__Prompt__
The required output is the lines below from the line containing "- ordered In0.2Ga0.2Al0.6Sb" to the line containing "neighbors 2.118 Å", inclusive, retyped exactly. No other lines belong in it.

(Beginning of Records to process)

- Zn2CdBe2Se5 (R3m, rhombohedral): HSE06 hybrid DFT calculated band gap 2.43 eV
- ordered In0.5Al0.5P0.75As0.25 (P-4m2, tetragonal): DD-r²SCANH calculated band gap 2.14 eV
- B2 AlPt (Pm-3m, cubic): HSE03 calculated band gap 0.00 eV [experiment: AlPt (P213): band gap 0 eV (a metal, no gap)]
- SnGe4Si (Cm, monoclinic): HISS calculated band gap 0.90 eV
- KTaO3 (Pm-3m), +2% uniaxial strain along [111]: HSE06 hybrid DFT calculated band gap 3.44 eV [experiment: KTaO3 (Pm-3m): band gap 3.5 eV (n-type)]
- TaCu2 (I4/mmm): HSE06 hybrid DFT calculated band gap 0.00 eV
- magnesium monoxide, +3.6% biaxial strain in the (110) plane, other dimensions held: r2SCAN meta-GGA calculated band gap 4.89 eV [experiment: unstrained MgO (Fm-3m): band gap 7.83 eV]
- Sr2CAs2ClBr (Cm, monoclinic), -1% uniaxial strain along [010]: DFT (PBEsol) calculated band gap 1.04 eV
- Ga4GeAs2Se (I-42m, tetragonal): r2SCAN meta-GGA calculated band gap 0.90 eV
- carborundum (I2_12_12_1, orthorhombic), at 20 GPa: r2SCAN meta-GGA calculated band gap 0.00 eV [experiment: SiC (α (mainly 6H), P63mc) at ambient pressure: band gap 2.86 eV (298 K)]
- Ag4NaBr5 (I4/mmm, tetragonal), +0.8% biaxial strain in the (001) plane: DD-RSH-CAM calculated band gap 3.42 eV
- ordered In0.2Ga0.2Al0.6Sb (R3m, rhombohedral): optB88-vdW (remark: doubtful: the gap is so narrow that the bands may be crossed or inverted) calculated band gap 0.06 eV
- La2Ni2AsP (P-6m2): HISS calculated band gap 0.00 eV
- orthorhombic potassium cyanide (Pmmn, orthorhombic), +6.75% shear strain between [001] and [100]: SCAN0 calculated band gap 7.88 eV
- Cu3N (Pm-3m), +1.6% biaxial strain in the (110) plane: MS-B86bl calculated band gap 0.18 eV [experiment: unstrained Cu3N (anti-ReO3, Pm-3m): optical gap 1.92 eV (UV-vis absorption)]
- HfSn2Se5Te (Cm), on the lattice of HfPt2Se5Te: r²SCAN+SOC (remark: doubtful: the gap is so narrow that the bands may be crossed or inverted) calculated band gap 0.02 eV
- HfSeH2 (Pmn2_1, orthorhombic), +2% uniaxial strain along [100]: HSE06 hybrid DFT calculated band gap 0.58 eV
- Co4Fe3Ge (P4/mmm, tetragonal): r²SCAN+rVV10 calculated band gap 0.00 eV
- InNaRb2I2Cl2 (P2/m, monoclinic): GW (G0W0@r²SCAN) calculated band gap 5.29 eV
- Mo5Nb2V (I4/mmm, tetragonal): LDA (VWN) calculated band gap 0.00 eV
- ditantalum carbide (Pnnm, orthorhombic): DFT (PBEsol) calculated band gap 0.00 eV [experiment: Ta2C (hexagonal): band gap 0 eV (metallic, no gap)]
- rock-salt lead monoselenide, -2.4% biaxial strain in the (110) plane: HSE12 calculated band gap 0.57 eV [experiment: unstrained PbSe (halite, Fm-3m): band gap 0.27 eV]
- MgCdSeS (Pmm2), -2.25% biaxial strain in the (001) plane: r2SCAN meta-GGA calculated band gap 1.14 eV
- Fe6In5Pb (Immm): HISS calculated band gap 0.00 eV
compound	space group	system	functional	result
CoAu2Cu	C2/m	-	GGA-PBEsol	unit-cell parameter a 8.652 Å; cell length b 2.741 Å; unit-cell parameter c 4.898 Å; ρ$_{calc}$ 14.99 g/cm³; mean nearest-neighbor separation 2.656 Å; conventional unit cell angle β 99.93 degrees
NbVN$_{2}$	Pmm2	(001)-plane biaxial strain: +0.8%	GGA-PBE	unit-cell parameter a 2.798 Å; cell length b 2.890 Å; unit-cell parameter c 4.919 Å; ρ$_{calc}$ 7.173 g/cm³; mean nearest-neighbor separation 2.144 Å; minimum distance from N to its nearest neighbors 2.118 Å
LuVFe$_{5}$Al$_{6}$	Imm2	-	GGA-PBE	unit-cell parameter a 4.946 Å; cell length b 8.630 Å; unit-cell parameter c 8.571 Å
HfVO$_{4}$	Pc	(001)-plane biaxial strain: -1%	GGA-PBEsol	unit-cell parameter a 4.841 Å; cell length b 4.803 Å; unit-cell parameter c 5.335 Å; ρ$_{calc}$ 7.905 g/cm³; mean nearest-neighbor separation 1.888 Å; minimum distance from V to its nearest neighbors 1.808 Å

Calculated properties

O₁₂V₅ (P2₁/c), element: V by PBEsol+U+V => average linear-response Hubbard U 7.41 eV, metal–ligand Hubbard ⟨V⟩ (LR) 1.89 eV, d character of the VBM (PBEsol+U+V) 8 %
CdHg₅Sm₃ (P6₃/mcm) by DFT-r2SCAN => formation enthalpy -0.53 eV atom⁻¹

(End of Records to process)

__Task result__
- ordered In0.2Ga0.2Al0.6Sb (R3m, rhombohedral): optB88-vdW (remark: doubtful: the gap is so narrow that the bands may be crossed or inverted) calculated band gap 0.06 eV
- La2Ni2AsP (P-6m2): HISS calculated band gap 0.00 eV
- orthorhombic potassium cyanide (Pmmn, orthorhombic), +6.75% shear strain between [001] and [100]: SCAN0 calculated band gap 7.88 eV
- Cu3N (Pm-3m), +1.6% biaxial strain in the (110) plane: MS-B86bl calculated band gap 0.18 eV [experiment: unstrained Cu3N (anti-ReO3, Pm-3m): optical gap 1.92 eV (UV-vis absorption)]
- HfSn2Se5Te (Cm), on the lattice of HfPt2Se5Te: r²SCAN+SOC (remark: doubtful: the gap is so narrow that the bands may be crossed or inverted) calculated band gap 0.02 eV
- HfSeH2 (Pmn2_1, orthorhombic), +2% uniaxial strain along [100]: HSE06 hybrid DFT calculated band gap 0.58 eV
- Co4Fe3Ge (P4/mmm, tetragonal): r²SCAN+rVV10 calculated band gap 0.00 eV
- InNaRb2I2Cl2 (P2/m, monoclinic): GW (G0W0@r²SCAN) calculated band gap 5.29 eV
- Mo5Nb2V (I4/mmm, tetragonal): LDA (VWN) calculated band gap 0.00 eV
- ditantalum carbide (Pnnm, orthorhombic): DFT (PBEsol) calculated band gap 0.00 eV [experiment: Ta2C (hexagonal): band gap 0 eV (metallic, no gap)]
- rock-salt lead monoselenide, -2.4% biaxial strain in the (110) plane: HSE12 calculated band gap 0.57 eV [experiment: unstrained PbSe (halite, Fm-3m): band gap 0.27 eV]
- MgCdSeS (Pmm2), -2.25% biaxial strain in the (001) plane: r2SCAN meta-GGA calculated band gap 1.14 eV
- Fe6In5Pb (Immm): HISS calculated band gap 0.00 eV
compound	space group	system	functional	result
CoAu2Cu	C2/m	-	GGA-PBEsol	unit-cell parameter a 8.652 Å; cell length b 2.741 Å; unit-cell parameter c 4.898 Å; ρ$_{calc}$ 14.99 g/cm³; mean nearest-neighbor separation 2.656 Å; conventional unit cell angle β 99.93 degrees
NbVN$_{2}$	Pmm2	(001)-plane biaxial strain: +0.8%	GGA-PBE	unit-cell parameter a 2.798 Å; cell length b 2.890 Å; unit-cell parameter c 4.919 Å; ρ$_{calc}$ 7.173 g/cm³; mean nearest-neighbor separation 2.144 Å; minimum distance from N to its nearest neighbors 2.118 Å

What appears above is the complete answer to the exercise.